The missional church believes in “the priesthood of all believers” (1 Peter. 2: 9) and empowers people to fulfil their God given call. It’s about empowering all people wherever they are. The Western Church has portrayed that paid full time credentialed pastoring is the best and highest calling in the kingdom of God, by their language and behaviour.
The missional church says the schoolteacher working in the state system is the hero. The check out girl at Safeway, putting herself through TAFE part time, is the clergy. They are the pastors of the missional church. The congregations are small and unknown. They do not have a building or a business card but they are the emerging church.
Autocratic versus relationional leadership.
The Western church’s leaderships structures are as elaborate and complex as a corporate company and the power is distributed the same. The paid senior minister is the CEO and his staffs are his department heads. The elders are the directors and the lay people are the product.
Ironically the corporate world has shifted and progressed in its thinking where most current CEOs say they are leading a team of peers. They are trying to flatten the elite structures and bring the worker and management together. The church could learn an important lesson here. However the Western Church has existed on the power being in the hands of the paid few. The credentialed minority are the empowered and lay people wait for them to decide what the theme and programs will be this year.
The missional church empowers through relationship. Life is a journey and the process is more important than a church service, new program or special event. Friendships that are real and lasting are the cornerstones of the community. People want to be heard and treated as an individual, not as a number.
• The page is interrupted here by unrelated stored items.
Experiment gives unstrained SrTiO3 (cubic perovskite, Pm-3m) a smallest direct gap of 3.77 eV (single crystal, 300 K, spectroscopic ellipsometry). GGA-PBE predicts that tausonite (strontium titanate) (+4.5% biaxial strain in the (001) plane) has a calculated Eg^dir of 2.018 eV. B3LYP predicts that InGa3TeSe3 [No. 156] (+2% uniaxial strain along [11-20]) (remark: doubtful: the step to a band edge, which was taken from another method's bands, may not hold here) has a calculated Eg^dir of 0.806 eV. HSE06@PBE predicts that AlB2P2As [No. 119] has a calculated Eg^dir of 1.418 eV. Experiment gives unstrained BaTiO3 (tetragonal, P4mm) a smallest direct gap of 3.05 eV (single crystal, 298 K, from k^2 extrapolation, optical absorption edge). GW (G₀W₀@PBE) gives tetragonal barium titanate [No. 99] (+0.8% uniaxial strain along [001]) a calculated Eg^dir of 3.947 eV. GGA-PBE gives SnGeO2 [P4/nmm] a calculated Eg^dir of 1.991 eV. HSE06+D3(BJ) gives ordered In0.25Ga0.75Se [No. 156] (-1.2% uniaxial strain along [11-20]) a calculated Eg^dir of 1.485 eV. HSE06@PBE predicts that Cd2MgTe3 [No. 119] has a calculated Eg^dir of 1.978 eV. r²SCAN gives antifluorite sodium telluride a calculated Eg^dir of 2.683 eV. HSE06@PBE gives GeSi5 [No. 6] a calculated Eg^dir of 1.216 eV. GGA-PBE predicts that ZnInAlS4 [No. 82] (on the lattice of ZnGaAlS4) has a calculated Eg^dir of 2.381 eV. HSE gives YScInN3 [No. 156] a calculated Eg^dir of 3.222 eV. As measured, unstrained Ta2O5 (Amm2) has a band gap of 4.0 eV (powder, diffuse reflectance). HSE06@PBE predicts that Ta2O5 [Pmmn] (-1.5% uniaxial strain along [010]) has a calculated Eg^dir of 4.863 eV.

DFT results

Crystal	Symmetry	System	Method	Result
ScOs intermetallic	Pm-3m	-	r2SCAN meta-GGA	net magnetic moment μ 0.00 μ_B/atom
bismuth osmium oxide Bi3Os3O11	Pn-3	gap: HSE06, wavelength: 248, period: 100, width: 30, height: 150	Meep, on r²SCAN	wire-grid polarizer extinction ratio at 248 nm 29.1 dB; transmittance of the wire-grid polariser at a wavelength of 248 nm 45 %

Simulation summary

Calculations on Ge3SiS8 [C2] with DFT (r2SCAN) yield an optical dielectric constant calculated with r2SCAN of 4.80.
r²SCAN gives Hg₃ZnSTe₃ (R3m) (remark: doubtful: the gap is so narrow that the bands may be inverted) an orientationally averaged effective hole mass (harmonic average) of 0.159 m_0.

DFT-LDA gives Ba₄ZnO₅ (I4) an orientationally averaged effective hole mass (harmonic average) of 1.591 m_0.

GGA-PBEsol gives K₂SCl₆ (Fm3̄m) an orientationally averaged effective hole mass (harmonic average) of 1.857 m_0, a Voigt–Reuss–Hill shear modulus of 8.81 GPa, an E_VRH of 22.31 GPa, a C11 of 24.62 GPa and a C12 of 11.60 GPa.

GGA-PBEsol gives ZnCd₂Te₃ (Cmc2₁) an orientationally averaged effective hole mass (harmonic average) of 0.184 m_0, a Voigt–Reuss–Hill shear modulus of 16.41 GPa, an E_VRH of 43.78 GPa, a highest Γ-point phonon frequency of the simulation cell of 176.6 cm^-1, an E_mix (ref. ZnTe and CdTe, both P63mc) of 1.889 meV per atom and an isotropic Poisson ratio (VRH) of 0.334.

r²SCAN gives La₃AlS₆ (P3m1) an orientationally averaged effective hole mass (harmonic average) of 0.567 m_0.

GGA-PBEsol predicts that MgHg2Zn2Te5 (Imm2) has an orientationally averaged effective hole mass (harmonic average) of 0.117 m_0, a Voigt–Reuss–Hill shear modulus of 16.27 GPa, an E_VRH of 43.40 GPa, an isotropic Poisson ratio (VRH) of 0.334 and a longitudinal wave velocity of the polycrystalline aggregate of 3.221 km/s.

DFT-LDA predicts that Sn₂GeSTe₂ (P3m1) has an orientationally averaged effective hole mass (harmonic average) of 0.274 m_0.

r²SCAN+D3(BJ) predicts that K₂YInO₄ (P2/m) (remark: doubtful) has an orientationally averaged effective hole mass (harmonic average) of 1.314 m_0.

Simulation summary

PBE0@PBE predicts that the (100) surface of BaSeO3 [P21/m] (8.9 Å film) has a calculated band gap of 5.89 eV. DFT (LDA) gives the (11-20) surface of MgSnSSe [R3m] (5.9 Å film) a calculated band gap of 1.58 eV. HSE06@PBE predicts that CaWO4 [I41/a] has a calculated band gap of 5.84 eV. Measurements on bulk InSe (P63/mmc) find a band gap of 1.27 eV (300 K, optical absorption). HSE06@PBE gives a 2D sheet of β-InSe (3 layers) a calculated band gap of 1.38 eV. Measurements on bulk HfO2 (phase not stated) find a band gap of 5.68 eV. DFT (PBE) gives the (100) surface of rutile HfO2 [P42/mnm] (12.1 Å film) a calculated band gap of 3.95 eV. When bulk BiCuSeO (P4/nmm) is measured, the band gap is 0.82 eV (powder, infrared diffuse reflectance). hybrid DFT (HSE06) predicts that the BiCuSeO (100) surface [P4/nmm, no. 129] (3.9 Å film) has a calculated band gap of 1.19 eV. HSE06@PBE predicts that Ge$_{2}$SiN$_{4}$ [Pm, no. 6] has a calculated band gap of 4.39 eV. r2SCAN+rVV10 gives the ordered In$_{0.25}$Ga$_{0.5}$Al$_{0.25}$Sb (11-20) surface [R3m, no. 160] (11.0 Å film) a calculated band gap of 0.78 eV. PBE+D3 predicts that the (110) surface of Ag3Br2I [I4/mmm] (8.7 Å film) has a calculated band gap of 1.24 eV. When GaAlO3 (alloy, R-3c) is measured, the band gap is 6.45 eV (film, XPS energy-loss onset). DFT (PBEsol) predicts that the β-GaAlO$_{3}$ (001) surface (22.2 Å film) has a calculated band gap of 1.93 eV. Measurements on GaTe (C2/m) find a band gap of 1.67 eV (nanostructure, 4 layers, room-temperature photoluminescence peak). HSE06@PBE gives a 2D sheet of m-GaTe (1 layer) a calculated band gap of 2.11 eV. Measurements on bulk NiAl (CsCl structure, Pm-3m) find a band gap of 0 eV (metallic, no gap). optB86b-vdW gives the B2 NiAl (110) surface [Pm-3m, no. 221] (12.3 Å film) a calculated band gap of 0.00 eV.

A conveyor belt program that assumes everyone is on the same journey neglects the person. The missional church isn’t interested in the size of the program and filling it. It’s made up of people and their friends. Missional communities don’t need to wait for the paid pastor to tell them what they could be doing; they are asking what’s available to help with mission.
‘The church must be careful not to confuse an assimilation strategy for church involvement with a spiritual formation model for community building. Both are necessary, but they are very different. An assimilation strategy defines how one gets involved in the life and programs of a church; a spiritual formation model defines the essential outcomes the church is attempting to get working into the lives of the people of the church (Frazee. 2001:67).’
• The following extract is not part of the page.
| crystal | space group | theory | bulk modulus [GPa] | lab value |
|---|---|---|---|---|
| tetragonal MgAg₂SiTe₄ | I4̄2m, No. 121 | r²SCAN | 44 | - |
| orthorhombic FeGdO₃ | Pnma, No. 62 | r²SCAN | 190 | bulk modulus 182 GPa (FeGdO3-type perovskite, isothermal, from high-pressure compression) |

r²SCAN predicts that orthorhombic CdZn2Se3 (Imm2, #44) (pressurized to 2 GPa) has a total (electronic + ionic) dielectric constant of 9.4. TM gives rhombohedral Cd2HfSnO6 (R3, #146) (-3% equibiaxial strain in (0001)) an average volume per atom of 12.3 Å3/atom. MACE-MPA-0 (machine-learned potential) gives monoclinic CoSnSi (P21/m, #11) a Voigt–Reuss–Hill shear modulus of 28.22 GPa, a VRH Young's modulus of 75.88 GPa, a VRH Poisson's ratio of 0.344, a longitudinal wave velocity of the polycrystalline aggregate of 4.065 km/s, an isotropic aggregate VS of 1.981 km/s and an elastic Debye temperature θD of 263.9 K. PET-MAD-S 1.6 (machine-learned potential) gives RbKBr2 (Fm-3m) an average volume per atom of 33.6 Å3/atom. GGA-PBEsol predicts that tetragonal GdAgGa2Al (I-4m2, #119) has a density of states N(E) averaged over approximately EF ± 0.2 eV of 0.291 states/eV per atom, a spin polarization near the Fermi level of -26.92 %, a Voigt–Reuss–Hill shear modulus of 55.16 GPa, a VRH Young's modulus of 137.3 GPa, a stiffness matrix element C11 of 148.6 GPa and a stiffness matrix element C12 of 49.65 GPa. SevenNet-l3i5 (machine-learned potential) gives tetragonal LaLiOSe (P4/nmm, #129) a compression modulus of 56 GPa. PET-MAD-S 1.6 (machine-learned potential) gives rhombohedral BeCd4S2Te3 (R3m, #160) a compression modulus of 47 GPa. HSE gives rhombohedral Na2LiAg3C6 (R32, #155) (+0.75% [11-20] uniaxial strain) a calculated lowest direct band-gap energy E_dir of 3.518 eV. MACE-MPA-0 (machine-learned potential) gives rhombohedral Na3VS3Se (R3m, #160) a lowest zone-centre optic mode frequency (negative when imaginary) of 51.39 cm^-1. r²SCAN predicts that orthorhombic Ti2GaGe3 (Amm2, #38) ((001)-plane biaxial strain: +2.4%, cell clamped out of plane) has an avg. NN distance rNN of 2.659 angstrom, a minimum first-shell coordination distance d_min of Ge of 2.621 angstrom and a distance from Ge to its farthest first-shell neighbor of 3.250 angstrom. r²SCAN predicts that monoclinic Zn3BiI3 (Pm, #6) (remark: doubtful) has an average high-frequency dielectric constant of 6.486 and a static refractive index n(0) averaged over directions of 2.547. r²SCAN predicts that orthorhombic Al2In3N5 (Imm2, #44) has a density of 5.846 g/cm^3, an avg. NN distance rNN of 1.974 angstrom, a cell length a of 3.330 angstrom, a cell parameter along the b axis of 16.75 angstrom, a cell length c of 4.770 angstrom and an average nearest-neighbor distance at the 4-coordinate In site of 2.155 angstrom. rVV10 gives LaZrBi (P4/nmm) an average volume per atom of 30.0 Å3/atom. HSE gives KNaZnTe2 (I-4m2) a calculated energy gap of 1.86 eV. HSE gives tetragonal WPdNi2 (I-4m2, #119) a density of states N(E) averaged over approximately EF ± 0.2 eV of 0.474 states/eV per atom and an average band velocity magnitude at EF of 4.547 10⁵ m/s. r2SCAN+SOC predicts that rhombohedral PdAu2Sn4 (R-3m, #166) (+2% [0001] uniaxial strain) has an average volume per atom of 23.0 Å3/atom.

Bill Hybels states ‘that it is more than just working with other people, its doing life deeply with one another as we serve together (Hybels. 2002:74).’ Missional leaders know that church is about the life long relationships that are built over time rather than the programs that are promoted as more important.
‘This was Jesus model and plan. His concern was not with programs to reach the multitudes, but with men.He taught them, He fed them when they were hungry. He healed their sick and blessed their children. He actually spent more time with his disciples than with everybody else in the world put together (Coleman.1963: 27,45).’
The Junction.
Maria and I intentionally spend time with people individually and as a small group. We chose a local pub as our hanging out point and we meet there every week. It was a great neutral spot where our community felt comfortable. We also opened our home to them, reinforcing to them several times that they were welcome to drop in and hang out as often as possible. This was another crucial foundation. True community has to share life through everyday experiences. Eating together, going out to the movies or gardening are all part of discipleship. Randy Frazee believes ‘community characteristics are spontaneity, availability, frequency, eating together and geography (Frazee. 2001:149).’
Jesus spent time with his disciples (John 3:22). The verse infers they travelled together, eating, sleeping and sharing life. The Greek word is Diatribio, which means ‘to wear through.’ That’s what spending time together should do, that we would wear through to each other.
We also hoped that our community would want to take the journey together rather than just come on ours. It is about their walk with God and so ownership of what we do was vitally important. Someone brought a large blank folio so that as we journeyed together we could write, draw, or put in newspaper clips or things that sign post our time together.
I strongly believe in the value of community. Mission is not done alone but in community. Western fishing is with a rod, alone. Eastern fishing is done with a net in groups. Jesus taught his disciples to ‘Fish for people (Mark. 1:17,NLB).’
Moreover it’s about them and their journey. I am not trying to get them to fulfil some agenda or program I am trying to run. I am trying to help them on their journey. So we walk together as friends learning from each other. Ultimately if they learn a life of obedience to God then I have fulfilled my calling.
Modernism versus Post modernism.
The Western church is still running creation science seminars trying to prove the existence of God. While the missional church is journey with a postmodern culture that says “which god?” Scientific, methodical information is no longer the desire of people, but rather a hunger for spirituality and truth. The western church is filled with middle class Anglo Saxons who want the modernist church to be a logical, safe ordered place.
The missional church is normally messy, unpredictable and creative in its content and presentation. It doesn’t fit neatly into a square box nor does it have easily drawn flow charts of structure.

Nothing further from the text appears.